4.3. Sketch Representation
The sketch representation has already been proven effective if fed with visual, behavioral, and textual data for the recommendation and similarity search tasks
[23]. The idea of this representation comes from combining two algorithms: locality sensitive hashing and count-min sketch. All modalities are transformed into mutual space with the use of hash functions. Generally, a sketch is a one-hot sparse matrix containing all combined modalities. Hash functions make the representation modality independent, robust to missing modalities, and easily interpreted. Furthermore, modalities can be added to the sketch on the fly, which is extremely important in a production scenario.
In the research, the researchers slightly modify this sketch representation to the binarized form, see Figure 1. Instead of representing an observation with a subspace ID, it can be represented as a set of binary features. Then, 0 and 1 represent where the point lies concerning a single hyperplane. Such a sketch should preserve more information about a single observation.
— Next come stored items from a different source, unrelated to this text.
Surrogate-model predictions for known or invented materials (not simulated directly)

Calculations on a C₁₂H₁₆ClCuN₄O₅(1-10) slab (P-1, No. 2) (from the bulk band edges) with ML-r2SCAN+rVV10 yield an ionization potential of 5.19 eV.

Calculations on a BaCrP₂S₇(001) slab (P-1, No. 2) (from the bulk band edges) with ML-HSE06 yield an ionization potential of 6.07 eV.

Calculations on β-Al₁.₅In₀.₂₅Ga₀.₂₅O₃/β-Ga₁.₂₅Al₀.₇₅O₃ on a (001) β-Al₀.₂₅Ga₁.₇₅O₃ substrate with an ML model of a dielectric-dependent hybrid+SOC (remark: this method failed a lab check) yield a ΔE_c (β-Al₀.₇₅Ga₁.₂₅O₃ relative to β-Al₁.₅In₀.₂₅Ga₀.₂₅O₃) of -0.23 eV.

Calculations on Fm-3m TiN(100) on R-3m YOF(0001) with ML-r2SCAN+rVV10 (remark: this method failed a lab check) yield an interfacial work of separation of 0.53 J m-2.

With ML-r2SCAN+U, we obtain for Ca₂ScWO₆ (P2₁/c, No. 14) a compression modulus of 168 GPa.

Calculations on SiGe(110) covered by YIn with ML-r²SCAN yield an interfacial energy σ of -0.25 J m-2.

Calculations on the Os(0001)/ZrNCl monolayer contact with ML-r2SCAN+rVV10 with HSE06 band edges (remark: this method failed a lab check) yield an E_c − E_F at the interface of 0.36 eV.

Calculations on YGa2 on Cd2SeTe(001) with ML-r2SCAN with HSE06 band edges (remark: this method failed a lab check) yield an E_c − E_F at the interface of -0.17 eV.

With ML-r²SCAN, we obtain for Na2Ba2O3 (I4/mmm) a formation energy of -2.09 eV per atom.

Calculations on amorphous C70B20Al10 at 2.565 g/cm³ with ML-r2SCAN+rVV10 (remark: a learned potential made the glass) yield a Young's modulus of 310 GPa.

With ML-r2SCAN+rVV10, we obtain for a-Zr₈₈H₁₂ (density 2.259 g/cm³) (remark: a learned potential made the glass) a formation energy E_f of 0.03 eV per atom.

Calculations on oxygen substituting for phosphorus (O(P)) in BaP₁₀ (Cmc2₁, No. 36) with ML-HSE06 (remark: further charges may be stable) yield a (0/+) donor level above the valence band of 0.97 eV.

With ML-r²SCAN, we obtain for Fr₃RbGe₄P₄ (P6₃mc, No. 186) a compression modulus of 27.5 GPa.

With ML-r²SCAN, we obtain for Nb6CoIr (I4/mmm) an estimated VBM–CBM gap of 0.00 eV.

With ML-r2SCAN+rVV10, we obtain for amorphous 81.7TiO₂-18.3Y₂O₃ (mol%) (remark: a learned potential made the glass) a dens. of 4.40 g/cm3.

With ML-r²SCAN, we obtain for HgCd₄Te₅ (I-4, No. 82) an ε_elec from r2SCAN of 8.5.

Calculations on Cu₃AsSe₃Te (Cm, No. 8) with ML-r²SCAN (remark: without LO-TO splitting) yield a highest Γ-point phonon frequency of 227 cm⁻¹.

With ML-r2SCAN+rVV10 with HSE06 band edges, we obtain for an Ag(001)/PbF₂(110) (fluorite structure) stack an E_c − E_F at the interface of 2.26 eV.

With ML-r2SCAN+rVV10 with HSE06 band edges, we obtain for V on Bi's site in CsBiP2S6 (P21) (in the growth that favours it most) (remark: further charges may be stable) a formation energy with the Fermi level at midgap of 0.84 eV.

With an ML model of the study of a defect (r2SCAN, against HSE06's band edges), we obtain for germanium substituting for bismuth (Ge(Bi)) in bismuth metasilicate (Cmc2₁, No. 36) (remark: further charges may be stable) a defect formation enthalpy at mid-gap E_F under the growth conditions most favourable to the defect of 2.08 eV.

Calculations on amorphous Fe80Zr20 oxynitride with 50% N with ML-r²SCAN (remark: a learned potential made the glass) yield a low-frequency dielectric constant of 20.5.

Calculations on a vacant phosphorus site (Va(P)) in Na₂Ge₃P₃ (C2/m, No. 12) (at the chemical potential limit most favorable to the defect) with ML-r2SCAN with HSE06 band edges (remark: further charges may be stable) yield a formation energy with the Fermi level at midgap of 1.53 eV.

Calculations on La2Ni2O5 (C2/m) with ML-r2SCAN and HSE06 yield an ε_inf of 4.69.

With ML-r²SCAN, we obtain for a neutral vacant sulfur site (Va(S)) in Mo₁₅S₁₉ (P6₃/m, No. 176) (S-rich) an E_form of 2.57 eV.

With ML-r2SCAN+rVV10, we obtain for MnPt₃O₈ (R-3m, No. 166) (remark: without LO-TO splitting) a highest Γ-point phonon frequency of 611 cm⁻¹.

Calculations on Hg₃Te₂Se (C2, No. 5) with ML-r²SCAN yield a conduction-band effective mass of 0.208 m₀.

Calculations on CuZr2N3 (R3m) with ML-r²SCAN yield a formation energy of -1.32 eV per atom.

With ML-r2SCAN+rVV10, we obtain for a-La₀.₇₆Zr₀.₂₄O₁.₀₈N₀.₃₆ (remark: a learned potential made the glass) a dens. of 6.00 g/cm3.

Calculations on Co₈₃Ni₇Sb₁₀ metallic glass with ML-r²SCAN (remark: a learned potential made the glass; the modulus is about 15% above a fully relaxed glass's) yield a Young's modulus of 131 GPa.

Calculations on Sc₃Al₄CuAg₂Pd₂ (I-4m2, No. 119) with ML-r²SCAN yield a plasma frequency of 4.28 eV.

With ML-r²SCAN, we obtain for a-Si₀.₆₅Sr₀.₂₁Al₀.₁₄O₁.₅₂₂N₀.₁₃₂ (remark: a learned potential made the glass) an estimated band gap E_g including band-tail states of 3.88 eV.

Calculations on Li₂Ta₄O₁₁ (R-3c, No. 167) with ML-r²SCAN (remark: without LO-TO splitting) yield a highest Γ-point phonon frequency of 922 cm⁻¹.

Figure 1. The idea of binarizing the sketch. Instead of representing an observation with a subspace ID, it can be represented as a set of binary features. Then, 0 and 1 represent where the point lies concerning a single hyperplane. Such a sketch consumes much less memory and perhaps preserves more information about a single observation.
5. Multimodal Model Evaluation
Evaluating the multimodal data fusion algorithm is not straightforward, and no universal metric would measure the aspect of captured inter- and cross-modalities
[19]. However, we can assess whether learning from multiple data types simultaneously enhances task performance.
The most popular way of verifying the quality of the multimodal fusion model
[20] is to compare its performance scores (precision, AUC, etc.) to those achieved by models considering single modalities. With such an approach, we can state whether and to what extent combining modalities brings new information. The researchers also aim to preserve all similarities between observations, i.e., similar observations should be comparable in their multimodal representations. Therefore, several works
[21][23] have compared their multimodal models to NN algorithms, which serve as a good baseline. Lastly, multimodal models should be tested when adjusting additional modalities. In certain cases
[21], adding new modalities slightly improves the results while the training time increases dramatically. As a result, the model might be unfeasible in production scenarios despite its excellent performance. Therefore, we should not only focus on the scores the model achieves but also consider its flexibility and simplicity.